6 hours is the bare minimum of time to go into Amsterdam on the train and get back. Head back to the airport 2 hours before flight time from Centraal station. Since you will have a boarding pass, you just have to get through security and walk to your gate.

Posted by
11056 posts

Are you landing in AMS from the US?
Forget Customs, you need to go through Immigration/ Passport Control. I was there last year and the lines were quite long, about an hour to get through. Later , for Customs, walk through door marked as Nothing to Declare.

Posted by
546 posts

To do this, you will need to clear Schengen entry passport control in Amsterdam (which you would have had to do anyway for your connection to Vienna, even if you had stayed in the airport, so it is not an extra step) when you land and head to the train. When you take off again for Vienna, there is no passport control, because the Netherlands and Austria are both in the Schengen area; it's effectively like flying domestically within the US or Canada.
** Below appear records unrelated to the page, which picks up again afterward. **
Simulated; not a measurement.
{"formula": "Sb2S3", "space_group": "Pnma", "property": "relaxed structure and ground state", "method": {"name": "r²SCAN-L", "program": "VASP 6.6.1", "in_general": "The crystal is relaxed with density functional theory in VASP, a plane-wave PAW code, using r²SCAN-L, a meta-GGA functional that takes the density's Laplacian in place of the orbitals' kinetic energy, with spin. DFT starts from a learned potential's guess (PET-MAD or PET-OMat) where that lies near the starting structure, and from the starting structure too where the guess goes far. A few collinear magnetic orders are tried wherever a moment survives, and the relaxation keeps the starting symmetry unless such an order lowers it. All this is at 0 K, for perfectly ordered crystals, without zero-point energy, spin–orbit coupling, a Hubbard U or long-range dispersion forces. VASP gives the energies, forces and stresses, and our own optimiser moves the atoms and the cell, with the stress corrected for the finite cutoff. With moments it converges badly in VASP at these settings. In our tests on 16 small magnets a tenth of its runs failed, and only four crystals had a result after four or more hours on 16 CPUs. Four elements that it doesn't take here converged in it to energies that seem too low by over 0.1 eV per atom, and a compound could do the same.", "caveats": ["In our tests this functional took one or more elements, which it isn't run on, to energies that seem too low by over 0.1 eV per atom. A compound could do the same."]}, "values": {"volume_Å3_per_atom": 26.0, "density_g_per_cm3": 4.34, "formation_energy_eV_per_atom": -0.311, "band_gap_eV": 1.5, "least_direct_gap_eV": 1.55, "magnetic_order": "none"}, "structure": {"cell": {"a": 11.846, "b": 3.845, "c": 11.415}, "sites": [["Sb", "4c", 0.0346, 0.25, 0.1729], ["Sb", "4c", 0.3576, 0.25, 0.9659], ["S", "4c", 0.0477, 0.25, 0.6203], ["S", "4c", 0.1998, 0.25, 0.3115], ["S", "4c", 0.3751, 0.25, 0.5617]], "relaxed_in": "r²SCAN-L", "starting_structure": "a measured one from the Crystallography Open Database", "before_relaxation": {"space_group": "Pnma", "cell": {"a": 11.314, "b": 3.837, "c": 11.234}, "sites": [["Sb", "4c", 0.0294, 0.25, 0.174], ["Sb", "4c", 0.3506, 0.25, 0.964], ["S", "4c", 0.0498, 0.25, 0.623], ["S", "4c", 0.2078, 0.25, 0.3081], ["S", "4c", 0.3751, 0.25, 0.5612]]}}, "measured": ["Measured at 293 K: a = 11.314 Å, b = 3.837 Å and c = 11.234 Å (Kyono et al., Physics and Chemistry of Minerals, 2002; COD 9007051). The relaxed volume is 6.6% larger. In the measured cell, the relaxed fractional coordinates put every atom within 0.10 Å of its measured place."], "notes_on_the_results": {"notes": ["Relaxed Sb₂S₃: space group Pnma, 20 atoms in the primitive cell, 26.00 Å³ per atom, 4.34 g/cm³", "Neighbours: Sb1 has 6 S (3 at 2.52 to 2.54 and 3 at 3.20 to 3.28 Å) [SbS₃ trigonal pyramid]. Sb2 has 5 S (1 at 2.46, 2 at 2.70 and 2 at 2.84 Å). S1 has 5 Sb (1 at 2.46, 2 at 2.84 and 2 at 3.20 Å). S2 has 3 Sb (1 at 2.52 and 2 at 2.70 Å). S3 has 3 Sb (2 at 2.54 and 1 at 3.28 Å, the nearest two 98° apart). The shortest Sb–Sb distance is 3.85 Å.", "The strongest bonds, judged by their lengths, form chains, and the shortest contact between those is Sb–S at 3.28 Å.", "Formation energy: −0.311 eV per atom, from rhombohedral Sb (space group R-3m) and orthorhombic S₈ (space group Fddd).", "Magnetism: no moments survive from a start with parallel spins.", "Band gap (r²SCAN-L): 1.50 eV, indirect, from Γ to the zone-boundary point k = (0, 0, 0.5). At their nearest, the two edges' k-points lie 0.28 Å⁻¹ apart. The least direct gap is 1.55 eV, at a point near k = (0, 0, 0.44). Here k is in the reciprocal axes of the conventional cell."]}, "run_times": {"this_calculation": ["VASP, r²SCAN-L single point (20 atoms, 12 k-points, spin-polarised, light settings): 16 min on 4 vCPUs (AMD EPYC).", "The learned potential PET-OMat, finite-difference Hessian to precondition DFT's relaxation, 2 runs (20 atoms): 8 to 12 s each on 4 vCPUs (AMD EPYC).", "VASP, r²SCAN-L relaxation, 2 runs (20 atoms): 9.3 min (40 k-points, 3 steps) and 22 min (12 k-points, 6 steps) on 16 vCPUs.", "VASP, r²SCAN-L single point with band energies (20 atoms, 20 k-points, bands at 88 k-points): 10 min on 16 vCPUs (Intel Xeon).", "Together these used 12 vCPU-hours."]}}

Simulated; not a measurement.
{"formula": "MgCd4Se5", "space_group": "I-4", "property": "piezoelectric response", "method": {"name": "r²SCAN+rVV10, from the Berry phases and stresses of strained cells, the Born charges and the vibrations at Γ, at 0 K, with the response to a field in r²SCAN", "program": "dft", "known_error": "In our tests of r²SCAN on three crystals like wurtzite, d₃₃ was 2 to 20% from the measured one, and a soft crystal's coefficients, or those whose electrons' and atoms' parts largely cancel, can be much further off."}, "notes": ["The coefficients are the independent ones of one domain, in Voigt's notation, with x along a and y in the plane of a and b. e is for a held strain, and d for a free crystal.", "The remaining notes are on the crystal's structure and ground state.", "The gap in r²SCAN+rVV10 is typically 20 to 30% too narrow, by our tests."], "caution": "Some of these results are doubtful; see the notes after them.", "values": {"largest_longitudinal_e_C_per_m2": 0.26, "largest_longitudinal_d_pC_per_N": 5.9, "largest_shear_d_pC_per_N": 10.2, "size_of_hydrostatic_d_pC_per_N": 0.0, "largest_longitudinal_g_mV_m_per_N": 71.9, "largest_thickness_coupling_k2_percent": 1.0, "largest_shear_thickness_coupling_k2_percent": 2.8, "largest_clamped_film_e31f_C_per_m2": 0.25, "largest_harvesting_figure_GPa": 0.8, "e_C_per_m2": {"e14": 0.18, "e15": 0.13, "e31": 0.14, "e36": 0.18}, "d_pC_per_N": {"d14": 8.2, "d15": 6.0, "d31": 3.0, "d36": 8.3}, "elastic_constants_GPa": {"C11": 69.2, "C12": 42.8, "C13": 47.9, "C33": 64.3, "C44": 22.1, "C66": 17.1, "C16": 6.7}}, "structure": {"cell": {"a": 9.589, "c": 6.065}, "sites": [["Mg", "2a", 0, 0, 0], ["Cd", "8g", 0.1003, 0.2984, 0.5008], ["Se", "2c", 0, 0.5, 0.25], ["Se", "8g", 0.0973, 0.8044, 0.757]], "relaxed_in": "r²SCAN+rVV10", "starting_structure": "a calculated one, made by putting other elements into a structure from the Materials Project or the Crystallography Open Database and relaxing it with the learned potential PET-OMat"}, "ground_state": {"method": "r²SCAN+rVV10", "program": "dft", "energy_above_hull_meV_per_atom": 6, "magnetic_order": "none"}, "notes_on_the_results": {"notes": ["The longitudinal e is largest in size along (x, y, z) = (0.73, 0.37, 0.58), at +0.26 C/m². Of that, −0.68 comes from the electrons with the atoms held, and +0.94 from the atoms' shifts.", "A plate's most nearly longitudinal thickness vibration has a coupling k² of up to 1.0%, with the plate's normal along (x, y, z) = (0.73, 0.37, 0.58). Along it, the static permittivity with the cell held is 9.0, and the stiffness against stretching is 83 GPa. A shear thickness vibration's k² is up to 2.8%, with the normal along (x, y, z) = (0.22, 0.67, 0.71). Its motion is along (x, y, z) = (0.95, −0.31, 0.00), with an e of 0.23 C/m² in size and a stiffness at zero field of 22.1 GPa. The static permittivity along that normal is 9.0.", "In a film that its substrate holds in the plane, the transverse coefficient e₃₁,f, which is the charge on its faces for a stretch in the plane, is up to 0.25 C/m² in size, with the film's normal along (x, y, z) = (0.73, 0.37, 0.58). With that normal, e₃₁,f is −0.25 C/m² for any stretch in the plane. Of the −0.25, +0.66 comes from the electrons with the atoms held, and −0.91 from the atoms' shifts. The harvesting figure e₃₁,f²/ε is up to 0.8 GPa, with the normal along (x, y, z) = (0.73, 0.37, 0.58), where the film's relative permittivity is 9.1.", "In size, the largest longitudinal d is 5.9 pC/N, along (x, y, z) = (0.73, 0.37, 0.58). The largest voltage coefficient g of a plate with electrodes on its faces, which is d over the free crystal's permittivity, both along its normal, is 71.9 mV m/N, along (x, y, z) = (0.73, 0.37, 0.58). The largest shear coefficient of any cut is 10.2 pC/N in size, with the field along c, and the shear in the plane normal to the field. The crystal isn't polar, so an equal pressure on all sides gives no polarisation.", "The electrons' and the atoms' parts largely cancel, so e and the figures that follow from it are rough."]}, "run_times": {"this_property": ["r²SCAN+rVV10 finite-difference Γ-point phonons with their ground state (10 atoms, 96 k-points): 2.1 min on 16 vCPUs (AMD EPYC).", "r²SCAN DFPT permittivity and Born charges with their ground state (10 atoms, 96 k-points, 8×8×8 k-mesh for the density and further k-points of its own for the field's response): 1.8 min on 16 vCPUs (AMD EPYC).", "r²SCAN+rVV10 single point with Berry-phase polarisation (10 atoms, 6×6×6 k-mesh): 2.1 min on 4 vCPUs (AMD EPYC).", "r²SCAN+rVV10 single point with Berry-phase polarisation, 4 runs (10 atoms, 6×6×6 k-mesh): 73 s to 1.8 min each on 16 vCPUs (AMD EPYC), summing to 6.0 min.", "Together these used 2.8 vCPU-hours."]}}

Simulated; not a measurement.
{"fragment": "HCO", "formula": "CHO", "covered_by": "O*, 12 in the cell, or 10.7 a nm²", "face": "Mo(110)", "about": "Part of a network of reactions for the thermal atomic layer deposition of Mo on itself. The slab was cut from the crystal at rev-vdW-DF2's lattice (a = 3.149 Å), and is 6.7 Å thick, with its lowest 50% of atoms held. In rev-vdW-DF2's tests of this slab with Cl, CO and an adatom, a finer k-mesh than the energies' moved an energy of adsorption by up to 0.03 eV (1.5%), a wider cell (where the site was the same) by 0.02 eV (0.8%), and more held layers by 0.02 eV (0.9%), where the percentages are of those energies' mean size. ", "method": "Plane-wave PAW DFT in our DFT code. rev-vdW-DF2 made the structures and vibrations, from starts that learned potentials proposed, and r²SCAN+rVV10, optB88-vdW and RPBE are single points on those structures. optB88-vdW is close kin to rev-vdW-DF2, so their agreement shows little. RPBE has no dispersion, so it binds large fragments too weakly, to the slab and to each other. A star marks what is adsorbed. Energies are electronic, with no zero-point energy unless they say so. PET-MAD ran with D3 dispersion. The slab is Mo64, with its lowest 32 atoms held, in a cell of 1.12 nm² by 22.5 Å, with a dipole correction. Its k-mesh is 2×2 shifted for structures and 3×3 for energies, which are extrapolated from a Gaussian smearing of 0.2 eV. Each energy had a search for lower electronic states. rev-vdW-DF2's also tested for a magnet, and the other methods have spin only where it found one. In a bond or a structure the slab's atoms are marked (s) and the layer's (l), and z is from the slab's highest atom under the layer alone. Atoms count as bonded within 1.22 times the sum of their covalent radii plus 0.1 Å, and hollows of different stacking aren't told apart. The layer's copies are spectators, and whatever the equation names is added to them. Every structure has that same count, which stay whole on the slab but are arranged anew, and its energy is taken against the layer alone, as its own search arranged it, which needn't be the lowest way. What is added can squeeze the spectators into the rest of a small cell, which can cost more than on a wide face at this coverage. Only a metal atom that is added, bare or in a complex, may bond to spectators, and not if one of its ligands is their like. Any other bond to one counts as another species, and so as another step. Whether such a layer would form, or last at a process's temperature, isn't tested here.", "the_layer_alone_in_rev-vdW-DF2": {"copies_by_their_bonds": {"O to 3 Mo": 11, "O to 4 Mo": 1}}, "known_errors": ["Against 9 binding energies of H, O and small molecules on Ru, Rh and Ir, derived from measurements, the mean absolute error was 0.33 eV (29% of the mean size) in rev-vdW-DF2, 0.49 (43%) in r²SCAN+rVV10, 0.33 (29%) in optB88-vdW and 0.29 (25%) in RPBE. In rev-vdW-DF2, all of them were too strong. RPBE's error is mostly that of NH₃ and two alkanes, which it binds too weakly or not at all. In rev-vdW-DF2, 7 differences between them of over 0.2 eV (0.61 on average) were 25% off, and 100% had the right sign. So rev-vdW-DF2 missed our pass mark (0.2 eV and 25%, with differences under 50% off and 85% right in sign). Trends between faces are barely tested. No measured case had a halogen, a precursor or a large ligand, or was on Mo or a compound.", "That check is of clean faces. Among spectators only two values were checked, water's binding among O on Ru and CO's barrier to burning among O on Rh (with 0.44 of a layer, against the measured 0.5), and the mean absolute error was 0.18 eV (20% of the mean size) in rev-vdW-DF2, 0.33 (37%) in r²SCAN+rVV10, 0.18 (21%) in optB88-vdW and 0.27 (30%) in RPBE. These are too few for a pass.", "A lower arrangement may exist. For 28 of 280 early fragments on covered faces, a saddle's descent lay over 0.07 eV below the search's state: for two large precursors by about 1 eV, or a third of their binding, and otherwise by up to 0.4 eV.", "Of 161 random states and tops on covered faces, a search twice as long from another seed found one lower by over 0.1 eV for 29 (18%), by 1.12 eV at most, and only a higher one for 25. It found one for 1 of the 2 that had none.", "In 14 random cases with no spin in the narrower cells, VASP's r²SCAN+rVV10 gave the saddles' heights over their two ends within 0.008 eV of this program's on average (1.0% of their mean size), and 0.04 eV at worst."], "search": "The learned potential PET-MAD relaxed 72 starts, and then 32 changes to the lowest. Some were set aside, as it bonded to a spectator (13 starts); it broke up (1 start). Another learned potential relaxed the lowest again. DFT relaxed 5 of the proposed structures.", "reaction": "CH4(g) + H2O(g) → HCO* + 2.5 H2(g)", "its_energy_eV": {"covered": {"rev-vdW-DF2": 0.64, "r²SCAN+rVV10": 0.68, "optB88-vdW": 0.67, "RPBE": 1.47, "range": "0.83 eV, 96% of their mean size (0.04 eV without RPBE)", "signs": "agree"}, "clean": {"rev-vdW-DF2": 0.19, "r²SCAN+rVV10": 0.25, "optB88-vdW": 0.16, "RPBE": 0.96}}, "rise_from_the_clean_face_eV": {"rev-vdW-DF2": 0.45, "r²SCAN+rVV10": 0.43, "optB88-vdW": 0.51, "RPBE": 0.51, "range": "0.08 eV, 17% of their mean size (0.08 eV without RPBE)", "signs": "agree"}, "in_rev-vdW-DF2": {"bonded": "C to 3 Mo; O to 3 Mo", "bonded_on_the_clean_face": "C to 3 Mo; O to 2 Mo", "bonds_to_the_slab_Å": {"C1–Mo(s)": [2.11, 2.36, 2.38], "O3–Mo(s)": [2.16, 2.29, 2.31]}, "own_bonds_Å": {"C1–H2": 1.1, "C1–O3": 1.38}, "bader_charge_e": -0.97, "bader_charges_e": {"C1": -0.02, "H2": 0.1, "O3": -1.06}, "work_function_eV": {"the_layer_alone": 5.94, "with_it": 5.95}, "wavenumbers_cm-1": "172 226 290 332 538 772 994 1205 2959", "to_the_nearest_spectators_Å": ["O3–O(l) 2.76", "O3–O(l) 2.78", "C1–O(l) 2.91"], "structure_Å": "C1 0.00 0.00 1.42; H2 0.32 -0.20 2.46; O3 -1.14 0.77 1.39; Mo(s) -1.58 -0.90 -0.11; Mo(s) 0.30 1.75 -0.13; Mo(s) 1.08 -0.81 -0.20; Mo(s) -2.44 1.70 -0.05; O(l) -2.03 3.36 1.08; O(l) -3.90 0.86 1.08; O(l) 2.34 -1.69 1.09"}, "doubts": [], "run_times": ["a search for a fragment's layers with the learned potential PET-MAD (89 atoms): 1,288 s on 16 vCPUs (AMD EPYC).", "anneals by molecular dynamics, and relaxations with a learned potential, and not DFT (76 atoms): 125 s on one shared H100.", "relaxations with a learned potential, and not DFT, 2 runs (76 to 79 atoms): 2 s each on one shared H100.", "rev-vdW-DF2 relaxation of a slab in our DFT code, 10 runs (76 to 79 atoms): 40 to 183 s each on 16 vCPUs (AMD EPYC, Intel Xeon).", "rev-vdW-DF2 single point on a slab in our DFT code, with a search for lower electronic states, 4 runs (76 to 79 atoms): 17 to 564 s each on 16 vCPUs (AMD EPYC, Intel Xeon).", "a search for a fragment's poses with the learned potential PET-MAD (67 atoms): 72 s on 16 vCPUs (AMD EPYC).", "a search for a fragment's poses among spectators with the learned potential PET-MAD (79 atoms): 193 s on 16 vCPUs (AMD EPYC).", "r²SCAN+rVV10 single point on a slab in our DFT code, with a search for lower electronic states, 2 runs (76 to 79 atoms): 117 to 366 s each on 16 vCPUs (AMD EPYC, Intel Xeon).", "optB88-vdW single point on a slab in our DFT code, with a search for lower electronic states, 2 runs (76 to 79 atoms): 35 to 54 s each on 16 vCPUs (AMD EPYC).", "RPBE single point on a slab in our DFT code, with a search for lower electronic states, 2 runs (76 to 79 atoms): 31 to 55 s each on 16 vCPUs (AMD EPYC).", "rev-vdW-DF2 force constants of an adsorbate by finite differences in our DFT code (79 atoms): 846 s on 16 vCPUs (Intel Xeon)."]}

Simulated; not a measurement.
{"fragment": "MoI3", "formula": "MoI3", "face": "Mo(111)", "about": "Part of a network of reactions for the thermal atomic layer deposition of Mo on itself. The slab was cut from the crystal at rev-vdW-DF2's lattice (a = 3.149 Å), and is 9.7 Å thick, with its lowest 50% of atoms held. In rev-vdW-DF2 its surface energy is 8% above that of the lowest face that was tried, (110). In rev-vdW-DF2's tests of this slab with Cl, CO and an adatom, a finer k-mesh than the energies' moved an energy of adsorption by up to 0.03 eV (1.5%), a wider cell (where the site was the same) by 0.010 eV (0.6%), and more held layers by 0.06 eV (3.7%), where the percentages are of those energies' mean size.", "method": "Plane-wave PAW DFT. rev-vdW-DF2 made the structures and vibrations, from starts that learned potentials proposed, and r²SCAN+rVV10, optB88-vdW and RPBE are single points on those structures. optB88-vdW is close kin to rev-vdW-DF2, so their agreement shows little, and RPBE has no dispersion, so it binds large fragments too weakly. A star marks what is adsorbed. Each fragment is alone in its cell on a clean face, where a film that grows is crowded and rough. Energies are electronic, with no zero-point energy unless they say so. The slab is Mo84, with its lowest 42 atoms held, in a cell of 1.20 nm² by 25 Å, with a dipole correction. Its k-mesh is 2×2 shifted for structures and 3×3 shifted for energies, which are extrapolated from a Gaussian smearing of 0.2 eV. Each energy had a search for lower electronic states. rev-vdW-DF2's also tested for a magnet, and the other methods have spin only where it found one. Free molecules and solids were relaxed in rev-vdW-DF2 too, in cells and meshes of their own, and each method has one cutoff for them and the slab. Atoms count as bonded within 1.22 times the sum of their covalent radii plus 0.1 Å, and hollows of different stacking aren't told apart.", "search": "The learned potential PET-MAD relaxed 112 starts, which were made by docking it at random sites. It then tried 64 changes to the lowest. Another learned potential relaxed 144 more starts. DFT relaxed 3 of the proposed structures.", "known_errors": ["Against 9 binding energies of H, O and small molecules on Ru, Rh and Ir, derived from measurements, the mean absolute error was 0.33 eV (29% of the mean size) in rev-vdW-DF2, 0.49 (43%) in r²SCAN+rVV10, 0.33 (29%) in optB88-vdW and 0.29 (25%) in RPBE. In rev-vdW-DF2, all of them were too strong. RPBE's error is mostly that of NH₃ and two alkanes, which it binds too weakly or not at all. In rev-vdW-DF2, 7 differences between them of over 0.2 eV (0.61 on average) were 25% off, and 100% had the right sign. So rev-vdW-DF2 missed our pass mark (0.2 eV and 25%, with differences under 50% off and 85% right in sign). Trends between faces are barely tested. No measured case had a halogen, a precursor or a large ligand, or was on Mo or a compound.", "In all 26 whole reactions that were checked against tabulated enthalpies (of metal halides, carbonyls and RuO₄), all four methods put the way from the gaseous precursor to the film too far uphill, by a mean 1.6 to 1.9 eV a molecule (47% to 57% of the mean size). Their spread doesn't show this error, and how it's shared among the steps is unknown.", "A random 75 early fragments were searched again, about three times as hard and from another seed. In rev-vdW-DF2 that found a state over 0.1 eV lower (3% of a mean formation energy) in 6 of them, by at most 0.8 eV. The larger ones among them had had about 50 to 65 starts on PET-MAD, where later ones have 112."], "first_starts_that_became_something_else_on_PET-MAD": {"MoI2* + I*": 29, "MoI* + 2 I*": 9}, "adsorption_energy_eV": {"reaction": "MoI3(g) → MoI3*", "unpaired_electrons_in_the_gas": 3, "rev-vdW-DF2": -8.55, "r²SCAN+rVV10": -8.81, "optB88-vdW": -8.28, "RPBE": -6.45, "range": "2.36 eV, 29% of their mean size (0.53 eV without RPBE)", "signs": "agree"}, "formation_energy_eV": {"reaction": "Mo(solid) + 3 HI(g) → MoI3* + 1.5 H2(g)", "rev-vdW-DF2": -7.67, "r²SCAN+rVV10": -8.39, "optB88-vdW": -7.69, "RPBE": -6.1, "range": "2.29 eV, 31% of their mean size (0.72 eV without RPBE)", "signs": "agree"}, "desorption": {"about": "Whole, by detailed balance with an ideal gas, assuming that every collision sticks with no barrier, on 15 sites a nm². It may react sooner. The adsorbate's atoms vibrate harmonically on a rigid slab, with imaginary modes and those under 50 cm⁻¹ raised to that, which understates the entropy of what is loosely bound.", "°C": [200, 300, 400], "rev-vdW-DF2_zero_point_change_on_adsorbing_eV": 0.02, "free_energy_of_adsorption_at_10_Pa_eV": {"rev-vdW-DF2": [-7.07, -6.77, -6.48], "r²SCAN+rVV10": [-7.33, -7.03, -6.74], "optB88-vdW": [-6.8, -6.5, -6.21], "RPBE": [-4.96, -4.67, -4.38]}, "log10_rate_constant_per_s": {"rev-vdW-DF2": [-71.7, -56.0, -45.0], "r²SCAN+rVV10": [-74.5, -58.3, -47.0], "optB88-vdW": [-68.8, -53.7, -43.0], "RPBE": [-49.3, -37.5, -29.3], "range": [25.2, 20.8, 17.7], "range_without_RPBE": [5.7, 4.6, 4.0]}}, "in_rev-vdW-DF2": {"bonded": "Mo to 7 Mo; I to 3 Mo (×3)", "bonds_to_the_slab_Å": {"Mo1–Mo(s)": [2.43, 2.76, 2.77, 2.77, 2.99, 2.99, 3.0], "I2–Mo(s)": [2.86, 2.92, 3.33], "I3–Mo(s)": [2.87, 2.92, 3.34], "I4–Mo(s)": [2.86, 2.92, 3.32]}, "own_bonds_Å": {"Mo1–I2": 2.97, "Mo1–I3": 2.97, "Mo1–I4": 2.97}, "bader_charge_e": -1.13, "bader_charges_e": {"Mo1": 0.17, "I2": -0.43, "I3": -0.43, "I4": -0.43}, "work_function_eV": {"clean": 4.27, "with_it": 4.1}, "d_band_centre_of_the_bonded_atoms_when_clean_eV": -0.15, "largest_move_of_a_slab_atom_Å": 0.15, "wavenumbers_cm-1": "43 43 49 55 55 58 106 107 110 149 150 213", "poses_and_their_eV_above_it_on_the_structures_mesh": [["Mo to 7 Mo; I to 3 Mo (×3)", 0.0], ["Mo to 7 Mo; I to 3 Mo (×3)", 0.04], ["Mo to 7 Mo; I to 1 Mo (×3)", 0.87]], "structure_Å": "Mo1 0.00 0.00 0.87; I2 -2.69 -0.11 2.12; I3 1.44 -2.27 2.12; I4 1.25 2.38 2.12; Mo(s) 0.00 0.00 -1.57; Mo(s) -2.52 0.50 -0.67; Mo(s) 0.82 -2.44 -0.67; Mo(s) 1.70 1.92 -0.67; Mo(s) -0.87 2.51 0.12; Mo(s) 2.62 -0.50 0.12; Mo(s) -1.74 -2.02 0.11; Mo(s) -5.05 0.98 0.05; Mo(s) 1.67 -4.87 0.05; Mo(s) 3.38 3.88 0.05"}, "run_times": ["a search for a fragment's poses with the learned potential PET-MAD (88 atoms): 820 s on 16 vCPUs (Intel Xeon).", "relaxations with a learned potential, and not DFT (88 atoms): 23 s on one shared H100.", "rev-vdW-DF2 relaxation of a slab, 4 runs (84 to 88 atoms): 71 to 428 s each on 16 vCPUs (AMD EPYC, Intel Xeon).", "rev-vdW-DF2 single point on a slab, with a search for lower electronic states, 3 runs (84 to 88 atoms): 55 to 1,492 s each on 16 vCPUs (AMD EPYC, Intel Xeon).", "r²SCAN+rVV10 single point on a slab, with a search for lower electronic states, 2 runs (84 to 88 atoms): 183 to 400 s each on 16 vCPUs (AMD EPYC, Intel Xeon).", "optB88-vdW single point on a slab, with a search for lower electronic states, 2 runs (84 to 88 atoms): 81 to 167 s each on 16 vCPUs (Intel Xeon).", "RPBE single point on a slab, with a search for lower electronic states, 2 runs (84 to 88 atoms): 70 to 168 s each on 16 vCPUs (AMD EPYC, Intel Xeon).", "rev-vdW-DF2 force constants of an adsorbate by finite differences in the DFT code (88 atoms): 454 s on 16 vCPUs (AMD EPYC)."]}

It looks like there is baggage storage at Schiphol located "landside," i.e. after you clear passport control and exit into the public area of the airport.

There may also be lockers elsewhere, but in your itinerary you should not use any lockers in the gate area and you should clear passport control with all your carry-on bags. The issue is that if you are arriving into the non-Schengen area, but you are departing from the Schengen area.

These two areas are separated because non-Schengen flights require clearing passport control (in both directions), while Schengen flights do not. If you leave your bag in an airside non-Schengen locker, you will run into problems getting that bag when you depart because you won't be able to return to the non-Schengen area without a non-Schengen air ticket.

Posted by
2 posts

Much obliged - this was just the information I was thinking about - especially grateful for the Customs vs. Immigration explanation. I plan to play it by ear, and if the timetable just looks too risky, I'll stay in the airport. Am I right that if I stay in the airport, immigration isn't necessary?

Posted by
4495 posts

No, immigration is required as you are flying on to Austria. Those flights leave from B and C gates and to access those you will go through immigration. Normally this is quick, less than 15 minutes, not an hour as stated above which was an exception to the norm. Although the immigration booths that lead to the B and C gates are different from the immigration booths that access Amsterdam, maybe that makes a difference. In your case you could use either bank of immigration booths, whichever has the shorter line, if your intention is to beeline into the city.

I would check a bag and not deal with it for those 6 hours, and just have a pack or purse to carry around.

Posted by
2487 posts

Buy your train tickets in advance at the NS site to save time standing in a queue at the ticket window or puzzling at an unfamiliar ticket machine. A return ticket costs EUR 9 and is valid on all trains from Schiphol to Amsterdam Centraal.